* **HOW TO COMPLETE THIS TASK**:
According to the guide to running GPU workloads in a Kyma cluster, which driver version is the gpu-operator-values.yaml file configured for?

* **TEXT FOR ANALYSIS**:
-------------------------

Running GPU Workloads in a Kyma Cluster

Note

This sample is based on NVIDIA GPU Operator Installation Guide for Gardener.

Prerequisites

Helm 3.x installed. For more information, see the Kubernetes section.
kubectl installed and configured to access your Kyma cluster. For more information, see the Kubernetes section.
You have an SAP BTP, Kyma runtime instance.

Procedure

Setting Up a GPU Worker Pool

Follow these steps, to set up a worker pool with GPU nodes available in your Kyma cluster. For more information, see Additional Worker Node Pools.

Go to the SAP BTP cockpit and update your Kyma instance by adding a new worker pool named gpu.
Add some nodes with the GPU support, for example, g6.xlarge.
Set auto-scaling min nodes to 0 and max nodes to a desired number, for example, 2. This way, when no GPU workloads are running, the cluster scales down to zero GPU nodes, saving costs.

Installation

Add the NVIDIA Helm repository.

# Add the NVIDIA Helm repository
helm repo add nvidia https://helm.ngc.nvidia.com/nvidia

# Update repository information
helm repo update

# Verify repository is added
helm search repo nvidia/gpu-operator

Install the GPU operator with Garden Linux configuration.

The key to successful installation on Garden Linux is using the specialized values file that handles the Garden Linux-specific requirements.

# Install GPU Operator with Garden Linux optimized values
helm upgrade --install --create-namespace -n gpu-operator gpu-operator nvidia/gpu-operator --values \
https://raw.githubusercontent.com/SAP-samples/kyma-runtime-samples/refs/heads/main/gpu/gpu-operator-values.yaml

# Wait for installation to complete
helm status gpu-operator -n gpu-operator

Note

The gpu-operator-values.yaml file is configured for driver version 570, which is compatible with current Garden Linux kernel versions in Kyma clusters. If you need a different driver version, adjust the driver.version field in the values file accordingly (download the file and modify it locally before installation).

The GPU operator deploys several components as DaemonSets and Deployments. Monitor the installation.

# Watch all pods in gpu-operator namespace
kubectl get pods -n gpu-operator -w

# Check deployment status
kubectl get all -n gpu-operator

Installation Verification

Deploy a simple GPU test workload.

# Create test GPU workload
cat <<EOF | kubectl apply -f -
apiVersion: v1
kind: Pod
metadata:
  name: gpu-test
spec:
  containers:
  - name: gpu-test
    image: nvcr.io/nvidia/cuda:13.0.1-runtime-ubuntu24.04
    command: ["nvidia-smi"]
    resources:
      limits:
        nvidia.com/gpu: 1
  restartPolicy: Never
EOF

If your cluster does not have GPU resources available, the Pod remains in the Pending state for a while until a GPU node is provisioned.

Once the node is up, the NVIDIA GPU Operator deploys the device plugin DaemonSet, which then advertises nvidia.com/gpu resources on that node.

Check the autoscaler config to see if GPU nodes are being considered.

-------------------------

* **ENTRIES SUPPLIED**:

DFT results

## triclinic BaBeSi2Te6 (P1, no. 1)
r2SCAN+rVV10 results
formation energy from the elements: -0.6 eV/atom

## CsCl-type SnTe
r2SCAN+rVV10 results
volume: 29 A^3/atom
experiment: SnTe (Fm-3m): volume 31.45 Å³/atom (diffraction)

## tetragonal CaIF (P4/nmm, no. 129)
rev-vdW-DF2 results
formation energy from the elements: -2.9 eV/atom

## monoclinic BaBi2O4 (C2/m, no. 12)
GGA-PBEsol results
formation energy from the elements: -1.7 eV/atom

## RbTlAg2I6 (P1)
r2SCAN+rVV10 results
formation energy from the elements: -0.6 eV/atom

## rhombohedral Ba4Cu3SbO12 (R-3m, no. 166)
r²SCAN results
mass density: 6.53 g cm⁻³
E_coh per atom: 4.62 eV/atom

## Li3IrO4 (C2/m)
r²SCAN results
calculated E_gap: 0.8 eV

## Tl2SeO3 (Cm)
r2SCAN+rVV10 results
shear modulus μ: 8 GPa
elastic modulus: 22 GPa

Simulation summary

With GGA-PBE, we obtain for Hf$_2$O$_8$TiZr (Pmm2) (+3% uniaxial strain along [100]) an energy relative to the unstrained cell of 8.752 meV/atom and a uniaxial stress, positive in tension of 6.994 GPa.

Computed values

We ran r2SCAN meta-GGA on an O atom (bonded to 1 Ga and 2 Zn; 3.97 Å from the defect) at an O vacancy (charge 0; the missing O was bonded to 1 In, 1 Ga and 1 Zn; nearest metals Zn at 1.6 Å, Ga at 1.9 Å, In at 1.9 Å, Ga at 2.6 Å and Ga at 3.0 Å) in non-crystalline InGaZnO<sub>4</sub> (remark: not checked against measurements; a learned potential made the glass; with the core hole its sign may differ) and found that its initial-state O 1s core-level shift (CLS) from the mean O binding energy in the defect-free film is -0.29 eV and its initial-state O 1s core-level binding energy shift relative to the same atom in the defect-free structure is -0.09 eV.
Computed values

Sr4Ga2C (I4_1/amd)
functional: PBEsol
volume: 29.3 Å³ per atom

CoPt6In (P4/mmm)
functional: MACE-MPA-0 (machine-learned potential)
remark: not the ground state
volume: 15.6 Å³ per atom

Na2SiSe3 (Cmc21), +1% biaxial strain in the (001) plane
functional: r2SCAN
volume: 28.1 Å³ per atom

ZrTaPt8 (Cmmm)
functional: HSE06
volume: 15.8 Å³ per atom

LaLuV2O8 (I-4m2), -2.4% biaxial strain in the (100) plane
functional: r2SCAN
volume: 13.5 Å³ per atom

Pb2Si2CGe3 (Cmm2)
functional: r2SCAN
volume: 22.8 Å³ per atom

CoCu3Al6 (P3m1), -0.5% uniaxial strain along [1-100]
functional: r2SCAN
volume: 14.1 Å³ per atom

Ni2PtAl3 (P3m1), +0.5% biaxial strain in the (10-10) plane
functional: PBEsol
volume: 13.4 Å³ per atom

First-principles data

Formula & Space group & Functional & Elastic stiffness constant C44 [GPa] & Poisson's ratio (Voigt–Reuss–Hill average) & Speed of sound (longitudinal, polycrystalline) [km/s] & Polycrystalline transverse sound velocity [km/s] & Debye temperature (elastic) [K] \\
\hline
ordered Mg0.2Zn0.8O & R-3m & PBE & 57.01 & 0.318 & 6.478 & 3.348 & 516.5 \\
InAlO3 & R3 & SevenNet-l3i5 (machine-learned potential) & 52.83 & 0.278 & 6.638 & 3.683 & 539.8 \\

{"formula": "CsRbLiAlH6", "sg": "P3m1", "xc": "WC", "hole mass (harmonic mean over directions) [m_e]": 1.032}
{"formula": "ordered BeSe0.5Te0.5", "sg": "I-42d, no. 122", "xc": "DFT-PBEsol", "hole mass (harmonic mean over directions) [m_e]": 0.392, "shear modulus (Hill average) [GPa]": 46.47, "Young's modulus (Hill average) [GPa]": 113.8, "elastic constant C11 [GPa]": 113.7, "elastic constant C12 [GPa]": 46.06}
{"formula": "CdIn2PbO6", "sg": "R3, no. 146", "xc": "DFT-PBEsol", "remark": "doubtful: the gap is so narrow that the bands may be inverted", "hole mass (harmonic mean over directions) [m_e]": 2.128}
{"formula": "KBaBi", "sg": "F-43m, no. 216", "xc": "r2SCAN-L", "remark": "doubtful", "hole mass (harmonic mean over directions) [m_e]": 1.164}
{"formula": "ScTaO4", "sg": "I-4m2, no. 119", "xc": "SCAN", "hole mass (harmonic mean over directions) [m_e]": 1.861}
{"formula": "KLi6AsO6", "sg": "R-3m, no. 166", "xc": "DFT-r2SCAN", "hole mass (harmonic mean over directions) [m_e]": 1.722}
{"formula": "YGaF6", "sg": "Fm-3m", "xc": "DFT-PBEsol", "remark": "doubtful", "hole mass (harmonic mean over directions) [m_e]": 3.785}
{"formula": "FeSeS", "sg": "Pmn2_1, no. 31", "xc": "SOGGA", "hole mass (harmonic mean over directions) [m_e]": 0.701, "shear modulus (Hill average) [GPa]": 120.3, "Young's modulus (Hill average) [GPa]": 289.1, "Poisson's ratio (Hill average)": 0.202, "longitudinal speed of sound in a polycrystal [km/s]": 7.043}
{"formula": "ordered In0.2Ga0.8P", "sg": "Imm2, no. 44", "xc": "HSEsol", "hole mass (harmonic mean over directions) [m_e]": 0.264}
{"formula": "Sc2SiGeO7", "sg": "Cm, no. 8", "xc": "DFT-r2SCAN", "remark": "doubtful", "hole mass (harmonic mean over directions) [m_e]": 2.942}
{"formula": "Na2PbCl6", "sg": "P-3m1, no. 164", "xc": "DFT-PBEsol", "remark": "doubtful: two programs disagree under PBEsol", "hole mass (harmonic mean over directions) [m_e]": 2.064}
{"formula": "Cd5ZnSe2Te4", "sg": "P3m1, no. 156", "xc": "r2SCAN+SOC", "hole mass (harmonic mean over directions) [m_e]": 0.193}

-------------------------

* **TASK OUTPUT**:
Driver version 570.